From Mining Camp to Alaska's Capital; Why Juneau is Juneau

Harris & Juneau on a cigar box lid


Between posting the first part of this two parter about the naming of Juneau I thought I would re-read some of the State of Alaska material on our pals, Juneau and Harris.  Hey, maybe I was too hard on these guys.  What looks like the official state history of Gold Mining in Alaska has a great article that makes these gentlemen look like distinguished mining engineers who spent their spare time doing good works for their fellow man when they were not reading the classics.  I guess my version is the unsanitized one.  Official history likes to paint the big names of the past as heroes and not ne’er do wells.

Whatever the official version is, I say Harris and Juneau were just what you would expect in a rough and tough, booze and bimbos, spit in your eye town.

Alaskan Hard Rock Miners


Harris and Juneau went back to what was now called Gold Creek and continued to mine for gold.  Pilz paid his prospectors for most of the rights to the 160 acre mining camp they staked out at the mouth of Gold Creek.  Juneau and Harris hung around the camp and helped establish the first new town in Alaska since the US Congress paid Russia $7.2  million in 1867 for Alaska in the world’s best real estate deal.

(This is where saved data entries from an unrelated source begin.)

Surrogate-model predictions for possibly hypothetical materials:

compound & symmetry & system & functional & remark & result \\
\hline
Si$_4$Ge$_6$C & C2/m & vanadium incorporated on the germanium sublattice & ML-r2SCAN with HSE06 band edges & further charges may be stable & ε(+1/0) − E$_v$ 0.1 eV \\
Sc$_2$SbAs & P6$_3$/mmc & - & ML-r2SCAN & - & B$_0$ 80 GPa \\
Sr$_3$Cu$_2$Pu$_2$As$_4$ & P-3m1 & pair of Pu_Cu and Cu_Pu antisite defects, charge: 0 & ML-r2SCAN & - & total energy change on exchanging the positions of two nearby atoms 2.7 eV \\
Fe7Ge & Im-3m & - & ML-PBEsol & - & electron-phonon resistivity at 300 K 21 μΩ-cm \\
amorphous Ge$_{49}$As$_5$S$_{46}$ & - & - & ML-r2SCAN+D3 & a learned potential made the glass & formation energy E$_f$ -0.1 eV/atom \\
Sr2CaWN4 & Fddd & Ca migration by the vacancy mechanism, charge: 2, path: the easiest & ML-r2SCAN on a learned potential's paths & - & migration barrier 2.4 eV \\
ZnWO$_4$ (010) (P2/c) on SnO (001) (P4/nmm) & - & - & ML-r2SCAN+rVV10 & this method failed a lab check & ideal work of separation 0.5 J/m² \\
amorphous 28.2Ga$_2$O$_3$·47.4ZnO·24.4GeO$_2$ & - & - & ML-r2SCAN & a learned potential made the glass & static relative permittivity 11 \\
YbUO3 & Imma & (011) surface & ML-r2SCAN & - & specific surface energy 1.1 J/m² \\
ZnNiSnO$_4$ & Imma & - & ML-HSE06 & - & predicted E$_{gap}$ 2.7 eV \\
Li$_2$SnN$_2$ & I4/mmm & P$_\text{N}$ & ML-DD-RSH-CAM & further charges may be stable & ε(+1/0) − E$_v$ 1.0 eV \\
amorphous Ge$_4$Si$_{17}$S$_{79}$ & - & - & an ML model of a learned potential & - & mass density 1.8 g/cc \\
Be$_7$ZnTe$_8$ & F-43m & Te$_\text{Be}$ & ML-r2SCAN+rVV10 with HSE06 band edges & further charges may be stable & ε(+1/0) − E$_v$ 0.6 eV \\
Sr$_2$Ca$_2$Lu$_3$Zr$_3$N$_8$ & I-4 & - & ML-r2SCAN & - & B$_0$ 109 GPa \\
Pd$_3$CuH$_2$ & P-3 & - & ML-r2SCAN & - & shear modulus G 44 GPa \\
Cs2Se2S & Pmn21 & - & ML-HSE06 & - & ΔE$_f$ -0.9 eV/atom \\
Ag$_2$Ga$_3$Al$_3$ & C2/m & - & ML-r2SCAN & - & shear modulus G 20 GPa \\
Rb$_4$HCl$_2$F & P2/m & - & ML-r2SCAN+rVV10 & - & predicted E$_{gap}$ 4.1 eV \\
Sn (100) contact to ML arsenene & - & - & ML-r2SCAN+rVV10 with HSE06 band edges & this method failed a lab check & n-type SBH 0.7 eV \\
Sr$_2$Sc$_2$Ti$_2$O$_9$ & C2/c & - & ML-r2SCAN & - & shear modulus G 60 GPa \\
HfNiIrAl & F-43m & (111)-oriented surface & an ML model of the study of adsorption in HSE06 (starting from r2SCAN's structures) & - & energy of adsorption of CO from the Heyd–Scuseria–Ernzerhof (HSE06) functional -2.0 eV \\
Cu$_3$Au (111) on a ZrO$_2$ (001) (tetragonal zirconia type) substrate & - & - & ML-r2SCAN+rVV10 with HSE06 band edges & - & n-type SBH 1.2 eV \\
largely disordered PdY on amorphous ZrO2 & - & - & ML-r2SCAN & a learned potential made the glass & rigid work of separation 4.2 J/m² \\
BaSrSiO$_4$ & P-3m1 & - & ML-r2SCAN+U and HSE06 & - & ε(0) 15 \\
BaMgO2 & Pnma & - & ML-r2SCAN & - & clamped-ion permittivity ε$_∞$ computed with the r2SCAN functional 3.5 \\
HgLi2ZnSb4 & Pc & - & ML-r2SCAN & - & isotopically pure average lattice thermal conductivity at room temperature (r2SCAN, BTE) 0.9 W/(m·K) \\
Mg$_2$Zn$_2$CuAs$_2$O$_{10}$ & C2/c & - & ML-r2SCAN+U & - & effective mass (holes) 9 m0 \\
SrIn2Ga3Pd & P-1 & - & ML-r2SCAN & - & orientation-averaged linear expansion coefficient α(300 K) 18 ppm/K \\
Ca2SiB2O7 & P-421m & - & ML-r2SCAN & without LO-TO splitting & highest phonon wavenumber at q = 0 (without LO–TO splitting) 1212 1/cm \\
Cs$_3$K$_3$Ga$_4$H$_{20}$ & Cmcm & - & ML-r2SCAN & - & electron effective mass 1.1 m0 \\
crystalline WZrC2 on amorphous HfO2 & - & - & ML-r2SCAN & a learned potential made the glass & rigid work of separation 1.9 J/m² \\
SiSn$_8$Ge$_7$ & P-4m2 & P$_\text{Sn}$, in the growth environment that most promotes this defect & ML-r2SCAN with HSE06 band edges & further charges may be stable & formation energy (E$_F$ = E$_g$/2) 0.6 eV \\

Forming the town and managing it were very informal.  No one really cared what the mining camp was called and it had a series of names.  First people called it Harrisburg after Richard Harris.  Then George Pilz got his oar in the water and the camp became Pilzburg.  New on the scene was Lieutenant Commander Charles Rockwell who was either the Executive Officer or Commanding Officer of the USS Jamestown, a US Navy ship. Jamestown was sent to Alaska to show the US flag and act as a stabilizing force in the Wild West atmosphere of the New Frontier.  By the way, LCDR Rockwell must have been a fine fellow because he later became a Rear Admiral.

Rockwell’s position as the civil  authority was honored by changing the name of the town and for a while it was called Rockwell.  I guess Joe Juneau must have felt left out because in 1881 he told all of the miners that he was sponsoring a meeting at one of the town’s gin mills where everyone was going to settle on a name for the town for once and for all.  And by the way, the drinks were on him.

Panning for Gold around Juneau


There were maybe 75 miners and other citizens at the affair and, of course, since Joe Juneau was paying for the booze they didn’t exactly jump right in to the voting thing.  Elections are a thirsty business as any Chicago Alderman or New York City Councilman can attest.

Red Dog Saloon Juneau; our Boys would have loved it

After an appropriately lengthy time to consider the matter the electors decided that the town was to be called Juneau City instead of Harrisburg, which was proposed for a comeback.  The City part got dropped over time and what became first the Territorial Capital and later the State Capital was just plain Juneau, America’s biggest city.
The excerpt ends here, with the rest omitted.